I have been reading The Incomparable Game by the wonderful England cricketer Colin Cowdrey, and in it he tells an amusing story about Don Bradman, commencing with observations made when the then 15-year-old Cowdrey was watching Bradman’s last innings, in 1948, at Lord’s:

As fast as any Englishman in that period of no fast bowlers was, I suppose, Bill Edrich. Sitting at Lord’s watching him on the occasion of Bradman’s last innings on the ground, I was filled with that sense of awe that comes to every schoolboy when he sees a bowler he considers fast enough to be fearsome. Edrich, aggressive, fit, terribly busy in his run up, made me think then that it would be impossible for me to play in his class of cricket. He would have been too fast for me and I would never have seen the ball. He frightened me to death just to watch him run up.

This respect was transferred fairly quickly once Bradman got to the wicket and began to compile what everyone said was a typical hundred. The sight of him that sticks in my memory is of his counter to an Edrich bouncer. I don’t know whether he picked up a message from the bowler’s run up, but he took two little skipping steps away from the stumps and with a horizontal bat lathered the ball down the wicket so that it pitched almost at Edrich’s feet on his follow through and caused him to shuffle out of the way like a dan­cer. Then the ball took off past the umpire like a Bobby Locke low wedge shot and bounced back off the sightscreen at the Nursery End.

### What you need to do
Which people are mentioned by name in the passage on Bradman's last innings at Lord's? List them all, giving first name and surname for each.

### Records provided
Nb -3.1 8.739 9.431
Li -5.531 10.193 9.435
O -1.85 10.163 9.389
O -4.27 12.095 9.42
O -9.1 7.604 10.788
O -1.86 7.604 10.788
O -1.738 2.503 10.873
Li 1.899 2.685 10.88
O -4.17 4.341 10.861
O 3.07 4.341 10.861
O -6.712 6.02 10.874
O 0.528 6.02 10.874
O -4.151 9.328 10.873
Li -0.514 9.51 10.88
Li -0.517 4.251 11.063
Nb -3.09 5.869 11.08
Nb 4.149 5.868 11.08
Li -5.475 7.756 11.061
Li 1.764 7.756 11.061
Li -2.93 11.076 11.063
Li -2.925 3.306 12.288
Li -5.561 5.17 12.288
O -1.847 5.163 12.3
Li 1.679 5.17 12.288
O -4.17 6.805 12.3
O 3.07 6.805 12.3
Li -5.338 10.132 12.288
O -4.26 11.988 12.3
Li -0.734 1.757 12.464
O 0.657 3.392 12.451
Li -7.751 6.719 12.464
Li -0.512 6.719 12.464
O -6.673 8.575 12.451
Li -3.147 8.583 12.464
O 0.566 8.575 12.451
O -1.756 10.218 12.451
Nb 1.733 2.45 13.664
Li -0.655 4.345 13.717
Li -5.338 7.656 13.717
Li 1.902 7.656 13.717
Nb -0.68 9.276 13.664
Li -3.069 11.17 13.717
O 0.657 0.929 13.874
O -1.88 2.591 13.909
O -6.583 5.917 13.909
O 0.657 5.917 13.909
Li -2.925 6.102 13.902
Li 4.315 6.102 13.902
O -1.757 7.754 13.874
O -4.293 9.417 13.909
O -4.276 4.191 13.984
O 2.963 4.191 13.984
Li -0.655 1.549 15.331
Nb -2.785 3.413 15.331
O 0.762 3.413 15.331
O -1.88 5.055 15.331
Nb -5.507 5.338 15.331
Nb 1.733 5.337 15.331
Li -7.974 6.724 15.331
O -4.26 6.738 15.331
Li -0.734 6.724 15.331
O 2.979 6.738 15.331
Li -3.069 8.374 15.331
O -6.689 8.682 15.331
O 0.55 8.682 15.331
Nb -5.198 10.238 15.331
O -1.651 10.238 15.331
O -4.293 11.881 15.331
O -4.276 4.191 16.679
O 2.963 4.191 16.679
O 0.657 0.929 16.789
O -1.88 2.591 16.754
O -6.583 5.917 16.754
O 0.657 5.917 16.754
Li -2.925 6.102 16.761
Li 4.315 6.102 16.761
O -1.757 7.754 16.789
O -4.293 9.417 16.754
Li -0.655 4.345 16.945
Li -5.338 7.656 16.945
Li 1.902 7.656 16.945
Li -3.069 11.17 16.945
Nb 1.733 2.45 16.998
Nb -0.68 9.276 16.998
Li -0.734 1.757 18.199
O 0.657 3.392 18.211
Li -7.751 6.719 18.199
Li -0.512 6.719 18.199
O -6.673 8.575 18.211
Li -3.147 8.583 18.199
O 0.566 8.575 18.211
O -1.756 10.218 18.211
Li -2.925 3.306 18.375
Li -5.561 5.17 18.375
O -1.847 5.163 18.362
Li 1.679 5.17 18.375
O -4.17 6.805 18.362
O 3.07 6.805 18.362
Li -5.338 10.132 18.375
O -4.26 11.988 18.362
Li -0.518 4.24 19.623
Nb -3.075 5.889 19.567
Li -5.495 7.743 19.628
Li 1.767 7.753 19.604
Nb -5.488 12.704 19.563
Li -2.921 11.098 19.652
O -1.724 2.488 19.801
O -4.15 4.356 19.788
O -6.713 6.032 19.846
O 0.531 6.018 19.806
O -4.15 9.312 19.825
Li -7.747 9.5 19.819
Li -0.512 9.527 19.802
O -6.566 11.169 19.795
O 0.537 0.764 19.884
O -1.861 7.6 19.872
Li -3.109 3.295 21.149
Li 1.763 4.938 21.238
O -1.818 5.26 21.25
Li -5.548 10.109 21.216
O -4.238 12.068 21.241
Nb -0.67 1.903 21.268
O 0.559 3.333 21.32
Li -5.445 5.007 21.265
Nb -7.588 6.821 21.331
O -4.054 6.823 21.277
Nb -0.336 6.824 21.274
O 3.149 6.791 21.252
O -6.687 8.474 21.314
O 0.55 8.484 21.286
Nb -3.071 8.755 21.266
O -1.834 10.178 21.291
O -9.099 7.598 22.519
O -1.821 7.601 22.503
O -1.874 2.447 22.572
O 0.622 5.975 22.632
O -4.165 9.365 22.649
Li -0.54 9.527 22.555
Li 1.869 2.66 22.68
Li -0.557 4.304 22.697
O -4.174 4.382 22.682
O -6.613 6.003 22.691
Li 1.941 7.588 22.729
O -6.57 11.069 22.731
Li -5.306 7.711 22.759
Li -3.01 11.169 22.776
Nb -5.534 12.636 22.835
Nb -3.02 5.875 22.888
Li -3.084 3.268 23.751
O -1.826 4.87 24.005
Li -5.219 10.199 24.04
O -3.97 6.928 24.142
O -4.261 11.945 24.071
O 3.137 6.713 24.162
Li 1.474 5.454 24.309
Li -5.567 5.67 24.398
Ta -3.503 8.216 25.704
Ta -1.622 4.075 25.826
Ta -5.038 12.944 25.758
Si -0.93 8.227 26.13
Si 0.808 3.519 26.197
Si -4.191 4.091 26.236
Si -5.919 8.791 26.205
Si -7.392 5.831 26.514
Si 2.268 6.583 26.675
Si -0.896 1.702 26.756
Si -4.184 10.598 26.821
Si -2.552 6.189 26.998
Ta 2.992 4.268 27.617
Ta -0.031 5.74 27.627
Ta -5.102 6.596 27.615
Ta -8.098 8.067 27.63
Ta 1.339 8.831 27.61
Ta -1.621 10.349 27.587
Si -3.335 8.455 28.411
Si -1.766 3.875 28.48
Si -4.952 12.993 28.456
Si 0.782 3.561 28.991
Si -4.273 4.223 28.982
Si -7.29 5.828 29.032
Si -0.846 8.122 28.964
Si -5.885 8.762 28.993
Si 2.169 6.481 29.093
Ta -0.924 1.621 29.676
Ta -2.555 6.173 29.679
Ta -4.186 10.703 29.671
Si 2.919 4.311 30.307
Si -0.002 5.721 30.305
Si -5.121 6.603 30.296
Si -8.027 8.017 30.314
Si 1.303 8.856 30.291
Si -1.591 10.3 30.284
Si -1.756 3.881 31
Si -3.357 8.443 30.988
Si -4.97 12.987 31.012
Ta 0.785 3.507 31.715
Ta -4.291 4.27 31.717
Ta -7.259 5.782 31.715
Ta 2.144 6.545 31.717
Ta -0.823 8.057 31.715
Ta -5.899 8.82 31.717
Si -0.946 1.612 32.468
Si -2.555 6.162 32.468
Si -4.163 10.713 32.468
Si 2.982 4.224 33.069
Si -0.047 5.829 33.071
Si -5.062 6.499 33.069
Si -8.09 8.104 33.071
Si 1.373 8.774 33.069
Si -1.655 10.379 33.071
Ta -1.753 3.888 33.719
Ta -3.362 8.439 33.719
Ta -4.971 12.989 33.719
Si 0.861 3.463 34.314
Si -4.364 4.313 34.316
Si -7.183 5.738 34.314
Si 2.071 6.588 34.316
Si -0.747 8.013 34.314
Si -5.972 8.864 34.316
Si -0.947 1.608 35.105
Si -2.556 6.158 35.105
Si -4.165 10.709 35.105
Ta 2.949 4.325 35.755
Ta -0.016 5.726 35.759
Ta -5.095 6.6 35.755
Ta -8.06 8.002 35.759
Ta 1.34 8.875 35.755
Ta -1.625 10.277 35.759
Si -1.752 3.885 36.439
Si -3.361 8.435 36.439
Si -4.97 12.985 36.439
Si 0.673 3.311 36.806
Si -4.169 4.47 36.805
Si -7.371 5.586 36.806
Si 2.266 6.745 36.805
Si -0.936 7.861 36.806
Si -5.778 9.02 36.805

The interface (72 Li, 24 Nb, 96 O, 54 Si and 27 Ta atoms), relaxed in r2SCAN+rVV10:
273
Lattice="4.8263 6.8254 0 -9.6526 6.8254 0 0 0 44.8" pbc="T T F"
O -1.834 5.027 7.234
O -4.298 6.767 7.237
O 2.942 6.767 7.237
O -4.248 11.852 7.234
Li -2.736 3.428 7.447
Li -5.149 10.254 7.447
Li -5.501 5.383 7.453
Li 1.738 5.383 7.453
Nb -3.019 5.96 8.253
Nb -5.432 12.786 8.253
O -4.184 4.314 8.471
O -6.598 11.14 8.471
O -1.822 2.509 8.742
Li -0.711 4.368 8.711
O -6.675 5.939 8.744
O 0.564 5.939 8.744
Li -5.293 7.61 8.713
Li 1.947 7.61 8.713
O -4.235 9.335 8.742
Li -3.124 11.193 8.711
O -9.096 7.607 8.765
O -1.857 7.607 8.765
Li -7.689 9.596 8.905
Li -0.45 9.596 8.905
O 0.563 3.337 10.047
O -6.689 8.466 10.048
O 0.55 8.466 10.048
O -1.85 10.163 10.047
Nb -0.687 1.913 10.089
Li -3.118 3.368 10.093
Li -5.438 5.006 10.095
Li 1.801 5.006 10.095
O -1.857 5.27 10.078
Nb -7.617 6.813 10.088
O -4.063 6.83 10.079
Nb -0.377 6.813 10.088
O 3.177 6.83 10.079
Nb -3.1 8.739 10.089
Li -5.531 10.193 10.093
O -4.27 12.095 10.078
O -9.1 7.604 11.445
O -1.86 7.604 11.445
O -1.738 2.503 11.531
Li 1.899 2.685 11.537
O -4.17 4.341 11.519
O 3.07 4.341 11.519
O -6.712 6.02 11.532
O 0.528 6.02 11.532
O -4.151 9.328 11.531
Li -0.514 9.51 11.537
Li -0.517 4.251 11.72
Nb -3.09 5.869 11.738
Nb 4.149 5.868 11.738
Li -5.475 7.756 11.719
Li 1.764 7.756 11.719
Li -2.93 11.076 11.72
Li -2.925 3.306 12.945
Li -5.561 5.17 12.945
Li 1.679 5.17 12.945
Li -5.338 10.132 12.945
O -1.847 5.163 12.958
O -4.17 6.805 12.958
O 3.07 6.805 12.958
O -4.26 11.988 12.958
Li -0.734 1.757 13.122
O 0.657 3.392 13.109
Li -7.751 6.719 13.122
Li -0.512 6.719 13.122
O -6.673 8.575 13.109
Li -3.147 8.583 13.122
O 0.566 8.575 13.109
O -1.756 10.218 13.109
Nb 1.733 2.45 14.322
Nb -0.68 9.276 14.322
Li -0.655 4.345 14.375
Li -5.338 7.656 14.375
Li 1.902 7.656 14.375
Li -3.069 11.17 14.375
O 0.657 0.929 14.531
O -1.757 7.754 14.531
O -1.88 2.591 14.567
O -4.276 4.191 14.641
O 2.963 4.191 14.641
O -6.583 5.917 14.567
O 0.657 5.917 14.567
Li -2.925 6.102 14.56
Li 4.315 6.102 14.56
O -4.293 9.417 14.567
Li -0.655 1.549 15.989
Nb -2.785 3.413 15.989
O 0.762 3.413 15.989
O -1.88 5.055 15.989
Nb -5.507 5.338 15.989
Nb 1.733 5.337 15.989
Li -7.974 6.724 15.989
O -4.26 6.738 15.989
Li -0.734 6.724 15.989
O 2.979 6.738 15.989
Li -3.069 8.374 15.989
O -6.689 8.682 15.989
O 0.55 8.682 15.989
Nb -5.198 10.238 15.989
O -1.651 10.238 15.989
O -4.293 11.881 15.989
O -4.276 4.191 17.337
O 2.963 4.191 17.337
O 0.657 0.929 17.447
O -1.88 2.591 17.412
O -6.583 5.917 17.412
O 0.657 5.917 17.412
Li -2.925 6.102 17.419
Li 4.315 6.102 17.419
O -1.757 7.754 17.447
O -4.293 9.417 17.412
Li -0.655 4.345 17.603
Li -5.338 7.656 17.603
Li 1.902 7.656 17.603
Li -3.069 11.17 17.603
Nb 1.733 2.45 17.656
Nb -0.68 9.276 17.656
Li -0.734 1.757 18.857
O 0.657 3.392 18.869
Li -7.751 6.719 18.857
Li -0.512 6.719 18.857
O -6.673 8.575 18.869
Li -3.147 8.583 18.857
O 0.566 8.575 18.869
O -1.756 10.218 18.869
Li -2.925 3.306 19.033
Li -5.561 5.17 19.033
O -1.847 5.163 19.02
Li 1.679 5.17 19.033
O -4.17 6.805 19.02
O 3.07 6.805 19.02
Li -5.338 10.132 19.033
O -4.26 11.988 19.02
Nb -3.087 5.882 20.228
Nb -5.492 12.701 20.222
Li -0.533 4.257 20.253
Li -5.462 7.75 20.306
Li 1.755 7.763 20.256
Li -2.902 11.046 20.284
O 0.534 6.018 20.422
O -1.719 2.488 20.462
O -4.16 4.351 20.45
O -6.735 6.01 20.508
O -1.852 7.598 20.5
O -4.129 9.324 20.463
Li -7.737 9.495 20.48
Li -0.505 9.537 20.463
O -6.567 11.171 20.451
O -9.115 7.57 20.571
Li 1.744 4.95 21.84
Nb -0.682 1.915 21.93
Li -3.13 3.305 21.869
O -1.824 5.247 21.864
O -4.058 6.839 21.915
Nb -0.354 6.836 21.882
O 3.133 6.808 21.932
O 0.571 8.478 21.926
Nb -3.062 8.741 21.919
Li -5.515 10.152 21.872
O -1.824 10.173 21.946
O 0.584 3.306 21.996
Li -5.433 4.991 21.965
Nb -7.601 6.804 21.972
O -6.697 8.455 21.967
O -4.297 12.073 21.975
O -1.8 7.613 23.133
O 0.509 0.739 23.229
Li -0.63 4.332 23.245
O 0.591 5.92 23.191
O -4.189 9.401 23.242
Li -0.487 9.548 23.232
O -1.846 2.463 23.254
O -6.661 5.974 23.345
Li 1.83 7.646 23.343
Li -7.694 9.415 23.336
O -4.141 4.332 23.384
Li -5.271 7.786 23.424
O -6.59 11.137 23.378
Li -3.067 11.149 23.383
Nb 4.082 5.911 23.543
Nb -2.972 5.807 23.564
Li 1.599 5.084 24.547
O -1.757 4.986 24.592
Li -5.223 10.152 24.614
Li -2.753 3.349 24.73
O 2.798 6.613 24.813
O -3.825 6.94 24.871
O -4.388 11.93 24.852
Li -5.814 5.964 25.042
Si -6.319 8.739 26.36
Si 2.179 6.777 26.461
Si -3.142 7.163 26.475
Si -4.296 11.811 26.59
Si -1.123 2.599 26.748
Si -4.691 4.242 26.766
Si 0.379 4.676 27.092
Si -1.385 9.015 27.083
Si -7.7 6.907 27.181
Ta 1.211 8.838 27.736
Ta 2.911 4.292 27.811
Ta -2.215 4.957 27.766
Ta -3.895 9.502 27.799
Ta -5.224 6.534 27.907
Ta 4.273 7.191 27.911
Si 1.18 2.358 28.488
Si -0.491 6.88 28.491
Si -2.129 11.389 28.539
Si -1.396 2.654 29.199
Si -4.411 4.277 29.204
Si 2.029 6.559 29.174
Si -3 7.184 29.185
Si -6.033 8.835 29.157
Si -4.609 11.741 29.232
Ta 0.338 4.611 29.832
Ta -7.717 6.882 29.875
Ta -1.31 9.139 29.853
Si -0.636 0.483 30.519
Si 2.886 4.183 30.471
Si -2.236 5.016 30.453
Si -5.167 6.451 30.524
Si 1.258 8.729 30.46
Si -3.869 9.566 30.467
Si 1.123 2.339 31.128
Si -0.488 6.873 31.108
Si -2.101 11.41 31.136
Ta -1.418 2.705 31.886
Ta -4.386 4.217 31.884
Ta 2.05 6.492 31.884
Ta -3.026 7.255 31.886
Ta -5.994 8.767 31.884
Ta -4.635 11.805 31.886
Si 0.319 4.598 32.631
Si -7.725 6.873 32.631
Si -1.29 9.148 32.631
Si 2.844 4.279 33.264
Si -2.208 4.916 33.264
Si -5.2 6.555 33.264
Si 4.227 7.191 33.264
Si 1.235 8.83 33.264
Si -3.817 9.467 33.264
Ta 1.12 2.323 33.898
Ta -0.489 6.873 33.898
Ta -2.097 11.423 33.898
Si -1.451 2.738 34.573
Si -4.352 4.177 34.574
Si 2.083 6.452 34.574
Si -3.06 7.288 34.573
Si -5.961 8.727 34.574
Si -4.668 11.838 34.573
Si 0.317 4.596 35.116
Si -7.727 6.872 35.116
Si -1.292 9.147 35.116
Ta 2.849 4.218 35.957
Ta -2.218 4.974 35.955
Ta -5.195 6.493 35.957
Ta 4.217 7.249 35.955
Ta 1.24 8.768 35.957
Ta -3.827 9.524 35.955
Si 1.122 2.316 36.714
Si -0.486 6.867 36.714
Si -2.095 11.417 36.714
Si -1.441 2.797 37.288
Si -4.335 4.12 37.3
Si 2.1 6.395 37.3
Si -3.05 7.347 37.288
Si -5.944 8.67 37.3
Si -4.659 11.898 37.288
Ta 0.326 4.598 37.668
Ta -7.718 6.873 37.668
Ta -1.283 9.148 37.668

### Result of the exercise
- Colin Cowdrey
- Don Bradman
- Bill Edrich
- Bobby Locke